Some 100 creditors of the city of Detroit, which has petitioned a federal court for bankruptcy, have now filed their objections to that course of action on grounds it would be unconstitutional – a move that bankruptcy experts says is likely to slow, but probably not halt, the city's efforts to get out from under its mammoth debt burden through bankruptcy.
The official objections filed Monday were primarily from public-sector unions, whose retirees and pensioners stand to lose mightily if the city's bankruptcy filing under Chapter 9 were to proceed. They argue that Detroit is not insolvent, despite its claim that it owes creditors billions of dollars, and they take issue with the debt assessment of Kevyn Orr, the emergency financial manager for the city appointed in May by Michigan Gov. Rick Snyder (R).
Mr. Orr says Detroit is saddled with at least $18 billion in debt, including $3.5 billion in underfunded pension liabilities and $5.7 billion in other retiree benefits. If the bankruptcy proceeds, it will be the largest of any city in US history.
The unions suggest that Orr is inflating the debt levels to support the political agenda of Governor Snyder, and they also worry that a federal bankruptcy court will void a statute in the state constitution that protects pensions from bankruptcy restructuring.
“The proposal is part of a deliberate strategy mapped out by lawyers now on the city’s legal team in which Chapter 9 is used as ‘leverage’ – a blunt instrument – to force [city] retirees and pension-vested workers into negotiating away their benefits, despite the protection afforded those benefits by the Michigan constitution, which dictates that such benefits should not be at risk in this process at all,” Babette Ceccotti, attorney for the United Auto Workers (UAW), wrote in a court filing.
Many bankruptcy experts say the filing of Monday’s objections is more or less perfunctory and that US Bankruptcy Judge Steven Rhodes, who is presiding over the case, will not likely be swayed by arguments that Detroit's bankruptcy filing would be unconstitutional. They also say that federal law on bankruptcies will trump state constitutional requirements.

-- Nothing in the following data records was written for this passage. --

DFT results

According to DFT (PBEsol), ordered Hf0.5Ti0.5B2 in P6/mmm, no. 191 (2 + 2 superlattice) (remark: doubtful: the average over energy may be far from the value at the Fermi level itself, and can even change the other way) has a DOS within ~0.4 eV of E_F of 0.117 states/eV per atom.
At the PET-OMat-S (machine-learned potential) level, CaMg2PdPt in Cmcm shows a shear modulus (VRH average) of 21.50 GPa, a polycrystalline Young's modulus (Hill) of 58.11 GPa, a highest Γ-point phonon frequency of the simulation cell of 324.5 cm^-1, an enthalpy of mixing ΔH_mix from the I4/mmm end members CaMg2Pt2 and CaMg2Pd2 of 0.720 meV atom⁻¹, a Voigt-Reuss-Hill Poisson ratio ν_VRH of 0.351 and a longitudinal wave speed c_L in a polycrystal of 3.912 km s⁻¹.
According to DFT (PBEsol), KLa2F7 in Cmmm has a formation energy per atom of -3.81 eV atom⁻¹.
At the hybrid DFT (HSE06) level, Mg4AlGa3As4O4 in P1 shows a volume per atom of 16.8 Å3/atom.
According to HSE12, TaPtSi in P6_3mc, no. 186 has a calculated bandgap of 0.00 eV.
According to AM05, CuAl4 in R-3m, no. 166 has a DOS within ~0.2 eV of E_F of 0.378 states/eV per atom.
At the rVV10 level, Ge3S3SeTe2 in P31m, no. 157 (remark: without LO-TO splitting) shows an ω_max(Γ) of 308 cm^-1.
At the DFT (r2SCAN) level, Sr2AuAs in Fm-3m (on the lattice of Ba2AuAs) (remark: without LO-TO splitting) shows an ω_max(Γ) of 103 cm^-1.
According to hybrid DFT (HSE06), beta-ZrSi in Cmcm, no. 63 (-1.2% uniaxial strain along [010]) has a lowest optical phonon frequency at Γ (imaginary shown as negative) of 160.6 cm^-1.
According to WC, KMg4SbBi2 in P4/mmm, no. 123 (+2.4% uniaxial strain along [001]) has a volume per atom of 31.6 Å3/atom.
According to PET-OMAD-S (machine-learned potential), Mg3Pt2Au in P4/mmm, no. 123 (+1.5% biaxial strain in the (110) plane, other dimensions held) has a total energy per atom referenced to zero strain of 5.264 meV atom⁻¹ and a mean in-plane stress σ_∥ (positive = tensile) of 3.404 GPa.
At the DFT (PBEsol) level, Zr8Co3Ni in P422 shows a bulk modulus B_0 of 128 GPa.
At the DFT (PBEsol) level, Mg2Sc2Cu3Zn in P-4m2, no. 115 (remark: without LO-TO splitting) shows an ω_max(Γ) of 282 cm^-1.
At the DFT (LDA) level, AlIn3S8 in Cm shows a direction-averaged hole mass m_h (harmonic mean) of 0.758 m₀.
According to DFT (LDA), Zr4AgAl3 in I4/mmm has a DOS within ~0.2 eV of E_F of 0.739 states/eV per atom.
According to PET-OMAD-S (machine-learned potential), CdSnS2 in P4/mmm (remark: without LO-TO splitting) has an ω_max(Γ) of 195 cm^-1.
At the vdW-DF-C09 level, NaCuHgSnSe4 in I-4, no. 82 (+1.2% biaxial strain in the (110) plane) shows a volume per atom of 27.8 Å3/atom.
According to DFT (PBEsol), TiCo2Ni in P4/mmm, no. 123 has a formation energy per atom of -0.36 eV atom⁻¹.
According to PET-OMat-S (machine-learned potential), CoPd2In2 in P3m1, no. 156 (remark: without LO-TO splitting) has an ω_max(Γ) of 194 cm^-1.
At the MACE-MPA-0 (machine-learned potential) level, ordered Mg0.5Hg0.5S in Cm, no. 8 shows a bulk modulus B_0 of 52 GPa.
According to r2SCAN+rVV10, ZrPtS2Se2 in C2/m (remark: doubtful: the gap is so narrow that the bands may be inverted) has a conduction-band effective mass of 0.42 m₀.
According to DFT (PBEsol), Sr4NiPtCu2P4 in Imm2, no. 44 (+1% biaxial strain in the (001) plane) has a lowest optical phonon frequency at Γ (imaginary shown as negative) of 75.58 cm^-1.
According to rev-vdW-DF2, Pt3Cd in P4/mmm, no. 123 (on the lattice of Pt3Au) has a DOS within ~0.2 eV of E_F of 1.118 states/eV per atom and a Fermi velocity averaged over the Fermi surface of 3.539 10⁵ m/s.
According to SCAN, TiWV2Ge2 in P4mm, no. 99 has a DOS within ~0.2 eV of E_F of 0.526 states/eV per atom.
According to r2SCAN+D3(BJ), Sn3Ge2Si in I-4m2, no. 119 has a calculated bandgap of 0.17 eV.
At the DFT (LDA) level, ordered KNa0.5Li0.5ZnS2 in C222, no. 21 shows a volume per atom of 20.1 Å3/atom.
At the DFT (r2SCAN) level, CsB3S5 in P1, no. 1 shows a calculated lowest direct band-gap energy E_dir of 2.856 eV.
At the hybrid DFT (HSE06) level, LaSc5O9 in Cm, no. 8 shows a highest Γ-point phonon frequency of the simulation cell of 682.8 cm^-1.
At the mBEEF level, ordered Ta0.5Nb0.5Pd2 in C2/m, no. 12 shows a calculated bandgap of 0.00 eV.
At the DFT (r2SCAN) level, CuRhPt4Al6 in I4/mmm, no. 139 shows a volume per atom of 14.2 Å3/atom.
According to DFT (r2SCAN), RuPdSi2 in Pmc2_1, no. 26 has a volume per atom of 14.0 Å3/atom.
According to r2SCAN+rVV10, Ti4N in Cmmm has a calculated bandgap of 0.00 eV.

“I don’t think that, at the end of the day, it’ll be persuasive,” says Randye Soref, a bankruptcy attorney in Los Angeles, who believes the challengers are merely doing due diligence to have their objections heard.
“You have to raise objections. If you don’t do that, then it just proceeds. So it’s no harm, no foul to the creditor or union to raise these objections. Because if it’s successful, it works; if not, they’re no worse off,” Ms. Soref says.
What the challengers are likely to accomplish is to help run down the clock on Orr. He has said he wants his office to be cleared to proceed with Detroit's financial restructuring by November. That would give him until Sept. 25, 2014, to implement his plan to put Detroit on more solid financial footing. Under state law, Orr is allowed 18 months on the job; after his term expires, the City Council can vote, through a public referendum, to remove him. If it succeeds, Governor Snyder can appoint a new emergency manager, because the declared financial emergency would still exist.
“There is nothing prohibiting Mr. Orr from serving longer than 18 months, but he would need a new contract,” says Bill Nowling, an Orr spokesman.
But the hearings to address the objectors' challenges “will use up time and resources [that Orr] will want to focus on other things” related to the restructuring, says Soref. “If I’m a creditor or a person who doesn’t want the bankruptcy, I’ll do whatever I can to muck that up. The judge’s biggest role is to keep this on track and moving,” she adds.
Judge Rhodes scheduled an Oct. 23 trial date to determine Detroit's eligibility for bankruptcy. The timing is unusually swift compared with previous high-profile municipal bankruptcies, says Michael Sweet, a bankruptcy attorney in San Francisco. Stockton, Calif., for example, had to wait nine months after it filed Chapter 9 to be designated bankrupt under law, which establishes a process for wiping the slate clean and settling debts (usually for cents on every dollar owed).
“The judge set a very aggressive calendar, but he clearly is intent on moving the process along quickly,” Mr. Sweet says.
The main potential delay could stem from creditors' challenges to Orr’s numbers that show the city to be insolvent. For example, Orr calculates the underfunded pension liabilities are $3.5 billion. But the Police and Fire Retirement System and the General Retirement System both say they are unfunded by only $640 million. The pension systems say the city is not accounting for assets, none of which they specified.
“If people want to get into nuts and bolts of city’s finances, they’re going to want to see documents, and that could really cause some delay,” Sweet says.
Mr. Nowling would not comment on what Orr would do if the court were to find that Detroit is not eligible for bankruptcy. Orr’s restructuring plan “represents the best plan possible” for the city, he says, and “it is the plan from which the city will make its case to creditors and stakeholders, whether in bankruptcy or, if necessary, out of bankruptcy.”